- [Extract to read]
——

Chemical Vapor
Deposition (CVD)
Chemical Vapor Deposition (CVD)
refers to
the formation of a non-volatile solid film on a substrate from the
reaction of vapor phase chemical reactants containing the right
constituents. A reaction chamber is used for this process, into
which the reactant gases are introduced to decompose and react with the
substrate to form the film.
Chemical vapor deposition is
used in a multitude of semiconductor wafer fabrication processes, including the production of
amorphous and polycrystalline thin films (such as polycrystalline
silicon), deposition of SiO2 (CVD SiO2)
and silicon nitride, and growing of single-crystal
silicon epitaxial layers.
A basic CVD process consists
of the following
steps: 1) a predefined mix of reactant gases and diluent inert gases are introduced at a specified flow rate into the
reaction chamber; 2) the gas species move to the substrate;
3) the reactants get adsorbed on the surface of the substrate; 4) the
reactants undergo chemical reactions with the substrate to form the
film; and 5) the gaseous by-products of the reactions are desorbed and
evacuated from the reaction chamber.
During the
process of chemical vapor deposition, the reactant gases not only react
with the substrate material at the wafer surface (or very close to it),
but also in gas phase in the reactor's atmosphere. Reactions that
take place at the substrate surface are known as
heterogeneous
reactions, and are selectively occurring on the heated surface of the
wafer where they create good-quality films.

——

- [Exercise tasks]
A: Using the text on chemical vapor deposition, decide whether each statement agrees with it. For each one, answer yes or no and quote the deciding words exactly. (i) The solid film formed by CVD is volatile. (ii) CVD is used in growing single-crystal silicon epitaxial layers. (iii) During CVD, the reactant gases react only with the substrate material.
B: According to the text on chemical vapor deposition, what name is given to reactions that take place at the substrate surface?

- [Data block]
——

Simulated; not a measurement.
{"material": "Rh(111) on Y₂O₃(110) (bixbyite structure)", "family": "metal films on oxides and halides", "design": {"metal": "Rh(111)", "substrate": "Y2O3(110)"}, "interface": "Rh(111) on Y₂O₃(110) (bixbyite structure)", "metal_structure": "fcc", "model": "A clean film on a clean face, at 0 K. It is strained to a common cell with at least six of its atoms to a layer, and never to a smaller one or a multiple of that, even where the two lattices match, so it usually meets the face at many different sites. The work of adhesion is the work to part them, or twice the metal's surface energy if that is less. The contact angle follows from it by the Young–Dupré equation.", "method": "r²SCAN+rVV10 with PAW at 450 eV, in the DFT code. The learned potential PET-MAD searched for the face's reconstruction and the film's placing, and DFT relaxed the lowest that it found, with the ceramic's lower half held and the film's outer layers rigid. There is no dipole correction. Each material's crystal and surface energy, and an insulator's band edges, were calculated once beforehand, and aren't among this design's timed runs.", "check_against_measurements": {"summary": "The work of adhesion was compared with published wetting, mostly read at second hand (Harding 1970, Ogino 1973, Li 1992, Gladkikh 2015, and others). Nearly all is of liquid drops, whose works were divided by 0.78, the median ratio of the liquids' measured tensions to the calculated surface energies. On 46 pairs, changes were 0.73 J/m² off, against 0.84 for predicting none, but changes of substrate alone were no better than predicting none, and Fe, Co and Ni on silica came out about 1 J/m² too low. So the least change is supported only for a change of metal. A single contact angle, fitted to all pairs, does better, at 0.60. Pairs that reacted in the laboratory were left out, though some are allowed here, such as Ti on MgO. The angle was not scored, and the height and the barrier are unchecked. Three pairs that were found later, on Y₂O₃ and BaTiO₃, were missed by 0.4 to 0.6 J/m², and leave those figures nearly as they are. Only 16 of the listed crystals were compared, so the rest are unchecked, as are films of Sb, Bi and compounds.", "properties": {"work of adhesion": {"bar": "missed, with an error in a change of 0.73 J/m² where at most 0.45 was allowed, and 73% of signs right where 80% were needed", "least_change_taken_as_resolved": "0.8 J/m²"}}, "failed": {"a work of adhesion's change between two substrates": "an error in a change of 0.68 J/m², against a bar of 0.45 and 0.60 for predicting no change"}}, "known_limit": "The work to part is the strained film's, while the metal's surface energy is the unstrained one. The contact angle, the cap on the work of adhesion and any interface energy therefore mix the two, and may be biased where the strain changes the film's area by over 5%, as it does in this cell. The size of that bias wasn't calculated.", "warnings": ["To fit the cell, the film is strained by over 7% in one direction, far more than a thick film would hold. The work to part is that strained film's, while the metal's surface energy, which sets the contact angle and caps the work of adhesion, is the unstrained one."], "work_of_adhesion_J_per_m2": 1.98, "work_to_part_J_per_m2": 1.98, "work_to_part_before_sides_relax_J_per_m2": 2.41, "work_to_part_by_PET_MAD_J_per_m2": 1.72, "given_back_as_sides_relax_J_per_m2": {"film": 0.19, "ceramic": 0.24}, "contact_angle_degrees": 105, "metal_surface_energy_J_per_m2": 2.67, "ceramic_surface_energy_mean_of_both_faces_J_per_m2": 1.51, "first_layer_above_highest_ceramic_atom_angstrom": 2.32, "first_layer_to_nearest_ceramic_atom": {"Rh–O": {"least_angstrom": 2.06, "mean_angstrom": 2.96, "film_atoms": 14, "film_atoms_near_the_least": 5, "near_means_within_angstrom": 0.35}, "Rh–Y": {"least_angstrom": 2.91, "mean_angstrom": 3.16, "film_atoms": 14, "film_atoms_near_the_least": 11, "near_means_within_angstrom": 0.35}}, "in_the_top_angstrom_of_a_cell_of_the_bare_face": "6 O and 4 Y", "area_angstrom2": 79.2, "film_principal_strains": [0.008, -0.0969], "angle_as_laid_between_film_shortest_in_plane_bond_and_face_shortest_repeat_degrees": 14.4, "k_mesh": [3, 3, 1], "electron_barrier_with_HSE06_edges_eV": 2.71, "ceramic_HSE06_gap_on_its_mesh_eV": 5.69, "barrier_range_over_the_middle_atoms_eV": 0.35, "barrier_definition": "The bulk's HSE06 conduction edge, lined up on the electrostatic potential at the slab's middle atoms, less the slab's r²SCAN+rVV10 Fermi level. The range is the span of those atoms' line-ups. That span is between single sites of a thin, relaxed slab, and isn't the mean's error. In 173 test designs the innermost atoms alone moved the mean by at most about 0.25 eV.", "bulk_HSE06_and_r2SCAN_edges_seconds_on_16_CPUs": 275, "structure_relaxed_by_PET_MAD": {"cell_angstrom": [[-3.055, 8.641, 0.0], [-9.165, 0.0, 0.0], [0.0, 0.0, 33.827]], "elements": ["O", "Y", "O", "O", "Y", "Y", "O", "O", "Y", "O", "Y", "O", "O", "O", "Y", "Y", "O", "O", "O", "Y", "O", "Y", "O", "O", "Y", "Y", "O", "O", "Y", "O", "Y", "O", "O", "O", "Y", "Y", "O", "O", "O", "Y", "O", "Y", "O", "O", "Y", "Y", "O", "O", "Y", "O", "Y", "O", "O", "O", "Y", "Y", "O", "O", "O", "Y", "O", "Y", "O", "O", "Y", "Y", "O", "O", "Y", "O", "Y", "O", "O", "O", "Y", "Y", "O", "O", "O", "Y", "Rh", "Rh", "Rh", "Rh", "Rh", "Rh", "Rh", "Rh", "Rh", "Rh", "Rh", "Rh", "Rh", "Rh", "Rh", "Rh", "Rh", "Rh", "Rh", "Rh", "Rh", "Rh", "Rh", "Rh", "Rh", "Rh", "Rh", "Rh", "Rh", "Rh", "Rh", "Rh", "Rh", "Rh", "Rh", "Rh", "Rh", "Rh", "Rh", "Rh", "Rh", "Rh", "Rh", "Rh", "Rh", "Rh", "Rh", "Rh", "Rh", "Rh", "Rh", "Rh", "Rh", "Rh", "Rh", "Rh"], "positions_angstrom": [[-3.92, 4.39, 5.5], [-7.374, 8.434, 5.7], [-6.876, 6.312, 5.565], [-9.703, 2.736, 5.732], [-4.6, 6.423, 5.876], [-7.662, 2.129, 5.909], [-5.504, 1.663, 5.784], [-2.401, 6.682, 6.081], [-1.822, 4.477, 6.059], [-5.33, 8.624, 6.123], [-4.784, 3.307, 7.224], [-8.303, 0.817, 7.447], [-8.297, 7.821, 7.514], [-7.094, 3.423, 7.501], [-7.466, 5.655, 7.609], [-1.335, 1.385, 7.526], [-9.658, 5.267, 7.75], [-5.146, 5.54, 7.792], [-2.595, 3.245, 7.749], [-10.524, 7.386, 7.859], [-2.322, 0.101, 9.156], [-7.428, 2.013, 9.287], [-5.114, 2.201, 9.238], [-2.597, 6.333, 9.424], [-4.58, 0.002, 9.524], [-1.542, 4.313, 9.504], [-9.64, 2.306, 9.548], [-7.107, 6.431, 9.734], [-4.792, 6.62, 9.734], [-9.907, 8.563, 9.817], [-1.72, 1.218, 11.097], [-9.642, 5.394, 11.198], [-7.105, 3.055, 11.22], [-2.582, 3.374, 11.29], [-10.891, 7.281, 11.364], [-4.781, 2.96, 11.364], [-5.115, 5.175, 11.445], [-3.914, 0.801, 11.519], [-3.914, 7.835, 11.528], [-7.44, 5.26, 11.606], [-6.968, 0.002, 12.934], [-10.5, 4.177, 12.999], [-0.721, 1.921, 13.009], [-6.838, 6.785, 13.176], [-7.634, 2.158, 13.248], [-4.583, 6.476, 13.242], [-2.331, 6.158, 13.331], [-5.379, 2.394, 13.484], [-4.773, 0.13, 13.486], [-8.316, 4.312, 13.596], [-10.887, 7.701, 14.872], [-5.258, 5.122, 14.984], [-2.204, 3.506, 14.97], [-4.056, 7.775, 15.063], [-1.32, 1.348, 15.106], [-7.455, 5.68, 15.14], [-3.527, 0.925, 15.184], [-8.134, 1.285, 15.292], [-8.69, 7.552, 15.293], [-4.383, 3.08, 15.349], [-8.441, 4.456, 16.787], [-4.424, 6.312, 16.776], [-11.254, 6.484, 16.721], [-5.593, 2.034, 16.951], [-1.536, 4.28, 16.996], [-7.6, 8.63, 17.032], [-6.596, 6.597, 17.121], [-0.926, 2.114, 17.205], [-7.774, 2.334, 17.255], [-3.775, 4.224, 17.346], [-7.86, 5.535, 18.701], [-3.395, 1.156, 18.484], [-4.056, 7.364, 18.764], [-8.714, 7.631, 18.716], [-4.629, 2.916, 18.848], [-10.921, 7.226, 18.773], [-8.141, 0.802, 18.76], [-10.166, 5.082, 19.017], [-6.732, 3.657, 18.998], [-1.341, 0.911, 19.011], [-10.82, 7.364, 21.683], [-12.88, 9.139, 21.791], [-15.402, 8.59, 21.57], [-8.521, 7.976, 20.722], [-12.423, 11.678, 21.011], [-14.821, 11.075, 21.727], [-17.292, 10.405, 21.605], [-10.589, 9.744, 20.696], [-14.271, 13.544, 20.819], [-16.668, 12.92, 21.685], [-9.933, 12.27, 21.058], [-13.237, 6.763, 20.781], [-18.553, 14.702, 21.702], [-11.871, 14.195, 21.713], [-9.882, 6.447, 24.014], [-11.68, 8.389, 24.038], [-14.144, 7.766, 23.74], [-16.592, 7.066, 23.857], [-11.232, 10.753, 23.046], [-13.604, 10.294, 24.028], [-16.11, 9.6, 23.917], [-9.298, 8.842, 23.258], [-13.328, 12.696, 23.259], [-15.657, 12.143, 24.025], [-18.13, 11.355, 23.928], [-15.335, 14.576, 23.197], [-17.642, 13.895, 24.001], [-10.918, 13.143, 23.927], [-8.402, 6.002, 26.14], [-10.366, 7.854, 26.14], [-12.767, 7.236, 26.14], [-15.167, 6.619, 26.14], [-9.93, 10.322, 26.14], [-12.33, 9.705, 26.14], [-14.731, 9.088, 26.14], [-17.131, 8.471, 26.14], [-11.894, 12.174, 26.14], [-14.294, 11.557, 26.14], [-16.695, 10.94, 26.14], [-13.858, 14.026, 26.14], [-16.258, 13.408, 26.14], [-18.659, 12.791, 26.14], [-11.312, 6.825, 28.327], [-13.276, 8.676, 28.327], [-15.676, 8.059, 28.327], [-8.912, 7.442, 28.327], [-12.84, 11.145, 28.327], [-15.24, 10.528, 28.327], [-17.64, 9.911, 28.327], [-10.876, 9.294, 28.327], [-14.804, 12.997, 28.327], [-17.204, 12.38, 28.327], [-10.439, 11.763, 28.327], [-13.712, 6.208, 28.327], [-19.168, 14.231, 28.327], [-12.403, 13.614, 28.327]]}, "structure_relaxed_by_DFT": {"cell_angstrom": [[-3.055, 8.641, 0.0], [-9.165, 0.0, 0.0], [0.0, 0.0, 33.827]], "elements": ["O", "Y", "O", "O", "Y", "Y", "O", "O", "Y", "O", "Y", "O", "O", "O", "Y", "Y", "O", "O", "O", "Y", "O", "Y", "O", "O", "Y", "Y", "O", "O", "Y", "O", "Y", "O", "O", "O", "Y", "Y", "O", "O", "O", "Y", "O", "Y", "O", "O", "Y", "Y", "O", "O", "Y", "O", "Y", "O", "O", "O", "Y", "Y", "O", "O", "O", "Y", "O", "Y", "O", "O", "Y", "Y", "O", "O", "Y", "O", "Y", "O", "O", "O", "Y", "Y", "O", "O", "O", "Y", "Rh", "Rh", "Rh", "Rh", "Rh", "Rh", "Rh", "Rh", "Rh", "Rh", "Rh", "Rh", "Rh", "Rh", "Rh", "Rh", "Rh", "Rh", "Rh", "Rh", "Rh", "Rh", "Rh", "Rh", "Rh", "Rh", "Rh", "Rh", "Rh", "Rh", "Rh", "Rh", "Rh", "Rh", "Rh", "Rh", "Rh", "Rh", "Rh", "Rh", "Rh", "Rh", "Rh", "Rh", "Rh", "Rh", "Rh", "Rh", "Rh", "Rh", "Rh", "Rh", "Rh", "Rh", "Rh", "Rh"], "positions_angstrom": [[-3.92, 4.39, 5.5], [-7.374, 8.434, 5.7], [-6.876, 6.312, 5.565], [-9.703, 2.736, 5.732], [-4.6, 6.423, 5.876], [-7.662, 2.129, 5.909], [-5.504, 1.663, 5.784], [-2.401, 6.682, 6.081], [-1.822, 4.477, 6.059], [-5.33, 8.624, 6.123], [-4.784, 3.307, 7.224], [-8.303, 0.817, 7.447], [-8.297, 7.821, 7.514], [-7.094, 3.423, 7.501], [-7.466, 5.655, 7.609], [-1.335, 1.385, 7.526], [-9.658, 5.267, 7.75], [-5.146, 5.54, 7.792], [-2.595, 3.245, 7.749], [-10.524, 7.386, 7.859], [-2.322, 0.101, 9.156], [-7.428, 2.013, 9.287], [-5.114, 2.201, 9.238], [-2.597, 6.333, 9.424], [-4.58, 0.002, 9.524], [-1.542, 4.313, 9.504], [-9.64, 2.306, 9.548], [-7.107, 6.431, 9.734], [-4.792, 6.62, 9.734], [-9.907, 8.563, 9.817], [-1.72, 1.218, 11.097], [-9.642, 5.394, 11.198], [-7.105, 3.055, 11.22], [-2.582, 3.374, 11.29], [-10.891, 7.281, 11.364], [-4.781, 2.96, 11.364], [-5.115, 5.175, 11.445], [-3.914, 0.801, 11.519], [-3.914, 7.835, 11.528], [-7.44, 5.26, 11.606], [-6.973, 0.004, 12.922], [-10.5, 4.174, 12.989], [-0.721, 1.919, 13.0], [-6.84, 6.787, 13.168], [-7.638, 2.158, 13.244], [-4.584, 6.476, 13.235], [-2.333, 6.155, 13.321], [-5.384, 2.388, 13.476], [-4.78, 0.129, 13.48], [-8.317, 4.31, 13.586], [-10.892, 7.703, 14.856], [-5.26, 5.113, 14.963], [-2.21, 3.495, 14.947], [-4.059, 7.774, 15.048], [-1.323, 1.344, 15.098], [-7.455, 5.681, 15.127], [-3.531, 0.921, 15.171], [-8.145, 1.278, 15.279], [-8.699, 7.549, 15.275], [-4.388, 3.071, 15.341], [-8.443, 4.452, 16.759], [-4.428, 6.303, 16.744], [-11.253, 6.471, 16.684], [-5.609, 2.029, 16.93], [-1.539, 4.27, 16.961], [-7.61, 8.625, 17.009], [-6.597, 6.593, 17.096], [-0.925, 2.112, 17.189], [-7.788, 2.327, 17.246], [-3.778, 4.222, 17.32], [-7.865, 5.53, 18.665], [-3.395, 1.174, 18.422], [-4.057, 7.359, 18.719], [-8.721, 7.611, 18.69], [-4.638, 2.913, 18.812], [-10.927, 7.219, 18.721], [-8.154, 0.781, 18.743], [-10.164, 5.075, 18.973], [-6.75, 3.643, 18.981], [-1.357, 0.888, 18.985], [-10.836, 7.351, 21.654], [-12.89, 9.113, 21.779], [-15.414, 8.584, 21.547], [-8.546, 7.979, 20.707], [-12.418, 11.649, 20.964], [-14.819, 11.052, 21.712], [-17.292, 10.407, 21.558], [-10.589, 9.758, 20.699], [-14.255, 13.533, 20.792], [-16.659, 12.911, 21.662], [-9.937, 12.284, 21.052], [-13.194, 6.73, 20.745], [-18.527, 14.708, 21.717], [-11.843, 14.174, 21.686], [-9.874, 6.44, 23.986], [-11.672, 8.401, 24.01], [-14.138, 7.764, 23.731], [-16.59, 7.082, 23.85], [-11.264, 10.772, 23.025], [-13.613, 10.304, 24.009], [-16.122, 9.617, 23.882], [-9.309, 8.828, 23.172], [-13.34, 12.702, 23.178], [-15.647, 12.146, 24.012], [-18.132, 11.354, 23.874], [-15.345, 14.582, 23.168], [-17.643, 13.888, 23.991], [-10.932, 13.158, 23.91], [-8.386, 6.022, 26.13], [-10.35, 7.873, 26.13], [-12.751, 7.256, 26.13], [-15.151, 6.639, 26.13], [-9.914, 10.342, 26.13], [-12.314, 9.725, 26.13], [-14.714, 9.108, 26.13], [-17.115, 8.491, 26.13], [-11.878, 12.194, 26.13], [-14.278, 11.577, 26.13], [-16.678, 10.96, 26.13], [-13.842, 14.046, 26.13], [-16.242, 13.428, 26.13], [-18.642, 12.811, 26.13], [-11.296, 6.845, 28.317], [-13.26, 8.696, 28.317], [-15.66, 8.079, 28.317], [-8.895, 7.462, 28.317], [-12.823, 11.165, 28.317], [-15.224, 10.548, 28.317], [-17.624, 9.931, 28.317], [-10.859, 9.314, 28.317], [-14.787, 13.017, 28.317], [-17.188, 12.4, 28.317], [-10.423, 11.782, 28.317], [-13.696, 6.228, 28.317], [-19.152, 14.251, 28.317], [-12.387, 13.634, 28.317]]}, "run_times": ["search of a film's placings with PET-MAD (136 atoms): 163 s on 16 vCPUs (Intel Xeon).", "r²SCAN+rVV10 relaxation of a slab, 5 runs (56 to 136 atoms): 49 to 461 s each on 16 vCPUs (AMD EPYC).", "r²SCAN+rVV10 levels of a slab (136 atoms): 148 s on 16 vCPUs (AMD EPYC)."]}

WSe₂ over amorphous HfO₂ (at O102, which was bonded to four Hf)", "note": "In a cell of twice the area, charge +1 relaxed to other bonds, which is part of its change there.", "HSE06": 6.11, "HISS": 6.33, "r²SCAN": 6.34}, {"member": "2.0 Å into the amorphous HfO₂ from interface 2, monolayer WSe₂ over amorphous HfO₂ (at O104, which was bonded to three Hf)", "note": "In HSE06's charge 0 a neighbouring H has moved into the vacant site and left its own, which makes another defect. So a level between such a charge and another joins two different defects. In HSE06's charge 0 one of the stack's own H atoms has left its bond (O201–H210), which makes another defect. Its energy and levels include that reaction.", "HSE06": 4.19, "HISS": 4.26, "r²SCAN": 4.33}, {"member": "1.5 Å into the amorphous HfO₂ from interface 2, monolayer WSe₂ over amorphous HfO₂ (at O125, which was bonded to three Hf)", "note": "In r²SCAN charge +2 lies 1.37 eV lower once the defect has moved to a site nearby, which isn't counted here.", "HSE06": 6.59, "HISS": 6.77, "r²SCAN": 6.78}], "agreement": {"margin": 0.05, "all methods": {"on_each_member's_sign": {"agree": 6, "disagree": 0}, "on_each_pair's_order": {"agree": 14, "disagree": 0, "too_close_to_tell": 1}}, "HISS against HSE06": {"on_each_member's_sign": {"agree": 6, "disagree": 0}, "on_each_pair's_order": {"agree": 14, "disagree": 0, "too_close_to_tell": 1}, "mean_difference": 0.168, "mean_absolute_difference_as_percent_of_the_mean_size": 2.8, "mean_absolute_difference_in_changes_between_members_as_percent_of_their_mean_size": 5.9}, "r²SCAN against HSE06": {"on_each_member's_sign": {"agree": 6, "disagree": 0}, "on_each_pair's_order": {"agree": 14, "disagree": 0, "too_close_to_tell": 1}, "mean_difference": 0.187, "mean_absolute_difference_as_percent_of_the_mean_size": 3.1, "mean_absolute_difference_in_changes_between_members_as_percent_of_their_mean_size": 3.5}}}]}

——

- [Answers by item number]
A:
(i) No: "the formation of a non-volatile solid film on a substrate"
(ii) Yes: "growing of single-crystal silicon epitaxial layers"
(iii) No: "but also in gas phase in the reactor's atmosphere"

B: Heterogeneous reactions